IPTV services enable advanced content viewing and navigation by consumers; the technology is rapidly emerging and becoming commercially available. IPTV is being championed by the telecom industry in particular, given the significant IP-based infrastructure these carriers already own. IPTV may be an ideal technology to support 3DTV because of the efficient network pruning supported by IP Multicast. Developers are encouraged to explore the use of IPv6 to support evolving 3DTV needs. 3DTV is a forward-looking service and hence, it should make use of a forward-looking IP transport technology, specifically IPv6.
IP Multicast is also employed for control. While IP Multicast has been around for a number of years, it is now finding fertile commercial applications in the IPTV and DVB-H arenas. Applications such as datacasting (e.g., stock market or other financial data) tend to make use of large multihop networks; pruning is often employed and nodal store-and-forward approaches are completely acceptable. Applications such as video are very sensitive to end-to-end delay, jitter, and (uncorrectable) packet loss; QoS considerations are critical. These networks tend
to have fewer hops and pruning may be somewhat trivially implemented by making use of a simplified network topology.

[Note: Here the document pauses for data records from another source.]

1. Li interstitial in a-MgSiO₃, charge +1, mean over cells' lowest sites: r2SCAN (remark: this method missed its lab check; a learned potential made the glass) d_NN of Li 1.88 angstrom
2. gas-phase abstraction Ir(acac)(CO)2 + NH2 → Ir(CH3C(O)CHC(CH2)O)(CO)2 + NH3, acac: acetylacetonate: transition-state theory with Eckart tunneling on PBE0-D3(BJ)//ωB97X-D3(BJ) (remark: not checked against measurements) log10 rate constant (cm3 molecule-1 s-1, 100 °C, high-P limit) -14.2, log10 rate constant (cm3 molecule-1 s-1, 200 °C, high-P limit) -14.0, log10 rate constant (cm3 molecule-1 s-1, 300 °C, high-P limit) -13.8, log10 rate constant (cm3 molecule-1 s-1, 400 °C, high-P limit) -13.7
3. isolated S adatom on an unsupported 1T-HfS₂ monolayer: r2SCAN+rVV10 (remark: one charge is never the lowest in HSE06 (negative U); such values missed their lab check) (2+/1+) thermodynamic transition level above the valence band edge -0.12 eV, (2+/1+) thermodynamic transition level below the conduction band edge 1.74 eV, absolute (+2/+1) transition level (vacuum level = 0) -6.82 eV, (1+/0) thermodynamic transition level above the valence band edge -0.19 eV, (1+/0) thermodynamic transition level below the conduction band edge 1.82 eV, absolute (+1/0) transition level (vacuum level = 0) -6.90 eV
4. diamond cubic Si [Fd-3m, no. 227], C–H defect pair (Cᵢ–Hᵢ), charge +1, Cs symmetry, local vibrational mode: the 3rd highest of 7, a bend or wag of H across its bond to C: r2SCAN mode kinetic energy fraction on the defect H 0.88, mode kinetic energy fraction on the defect C 0.10, angle of the mode eigenvector to a ⟨100⟩ axis at the defect's hydrogen atom 3 °
5. neutral Cl atom interacting with a neutral Sr atom in vacuum, lowest electronic state found, classical scattering by the repulsive part of the potential, by centre-of-mass energy: scalar-relativistic ωB97M-V (remark: not checked against measurements) momentum-transport cross section for collisions at 100 eV 4.28 Å², momentum-transport cross section for collisions at 300 eV 2.48 Å², momentum-transport cross section for collisions at 1000 eV 1.18 Å², momentum-transport cross section for collisions at 3000 eV 0.561 Å²
6. amorphous InGaZnO₄ cooled from the melt at 3 K/ps, In atom (bonded to 5 O; to 4 O without the defect; 3.47 Å from the defect) at an O vacancy (charge 0; the missing O was bonded to 3 Ga; nearest metals Ga at 1.7 Å, Ga at 1.9 Å, Ga at 2.4 Å, Ga at 2.8 Å and Zn at 3.3 Å): HSE06 on r2SCAN geometries (remark: such values missed their lab check, which had only other elements; a learned potential made the glass) ¹¹⁵In NMR quadrupolar coupling parameter C_Q 163 MHz
7. diamond (C), Si–vacancy defect pair (Si_C–V_C), in its lowest form at each charge: HSE06 minimum principal component of the elastic dipole tensor, charge state -1, Fermi level at the valence band maximum (positive for expansion) -21.6 eV, middle of the three eigenvalues of the elastic dipole P, charge state q = -1, Fermi level pinned at the VBM, P > 0 for expansion 21.2 eV, maximum principal elastic dipole, charge -1, E_F − E_VBM = 0 (positive for expansion) 27.1 eV
8. gaseous RuI(CO)3, name: tricarbonyliodoruthenium: ωB97M-V without VV10//ωB97X-D3(BJ) molecular dipole moment 3.16 D
9. B2 ScRu [Pm-3m], averaged over orientations, single crystal with fully diffuse surfaces: RPBE + a Boltzmann size-effect model (remark: not checked against measurements; its bulk resistivity comes from a calculation that missed its lab check) ρ(295 K) of a square wire, w = h = 5 nm 22.9 μΩ·cm, ρ(295 K) of a square wire, w = h = 10 nm 15.6 μΩ·cm, ρ(295 K) of a square wire, w = h = 20 nm 11.9 μΩ·cm, ρ(295 K) of a square wire, w = h = 50 nm 9.81 μΩ·cm
10. hydroxylated α-cristobalite SiO₂(101) (single silanols, 4.9 OH/nm²), surface O atom (bonded to H, and to C of the adsorbate; accepting an H bond from O, donating an H bond to O; 1.3 Å above the adsorbate-free surface's top heavy atom) beside reacted COF2 (turned into CHF2O2 (with OH from the slab, on Si)), coverage 0.61 per nm²: r2SCAN+rVV10 (remark: other products may be lower) r(O-H) 0.98 angstrom, substrate–adsorbate bond distance d(O–C) 1.35 angstrom, d(H···O) of the donated H-bond 1.80 angstrom, accepted H-bond length (H···acceptor, O donor) 2.09 angstrom
11. theta-Al₂O₃, N–vacancy defect pair (N_O–V_O), in its lowest form at each charge: r2SCAN (remark: its two charges lie on unlike sites or axes; not checked against measurements) (1+/1−) thermodynamic transition level above the valence band edge 3.11 eV, pressure coefficient of the (+1/-1) charge transition level with respect to the valence band edge -5 meV/GPa, pressure coefficient of the (+1/-1) transition level relative to the conduction band, as depth below the CBM 50 meV/GPa
12. F in place of O in a stack of (010) monoclinic HfO₂ between (001) TiN electrodes, 2.1 Å from the electrode's outer plane at interface 1, at a site bonded to 3 Hf + 1 Ti, 9.4×10¹³ per cm²: HSE06 (remark: one site in one model; includes another atom's leaving its site; includes a wider rearrangement of the stack; not checked against measurements) defect formation energy, E_F set by the metal electrode, μ from the total energies of the F₂ and O₂ molecules -0.41 eV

IPTV services enable traditional carriers to deliver SD (Standard Definition) and HD video to their customers in support of their Triple/Quadruple Play strategies. With the significant erosion in revenues from traditional voice services on wireline-originated calls (both, in terms of depressed pricing and a shift to VoIP over broadband Internet services delivered over cable TV infrastructure), and with the transition of many customers from wireline to wireless services, the traditional telephone carriers find themselves in need of generating new revenues by seeking to deliver video services to their customers. Traditional phone carriers find themselves challenged in the voice arena (by VoIP and other providers); their Internet services are also challenged in the broadband Internet access arena (by cable TV companies); and, their video services are nascent and challenged by a lack of deployed technology.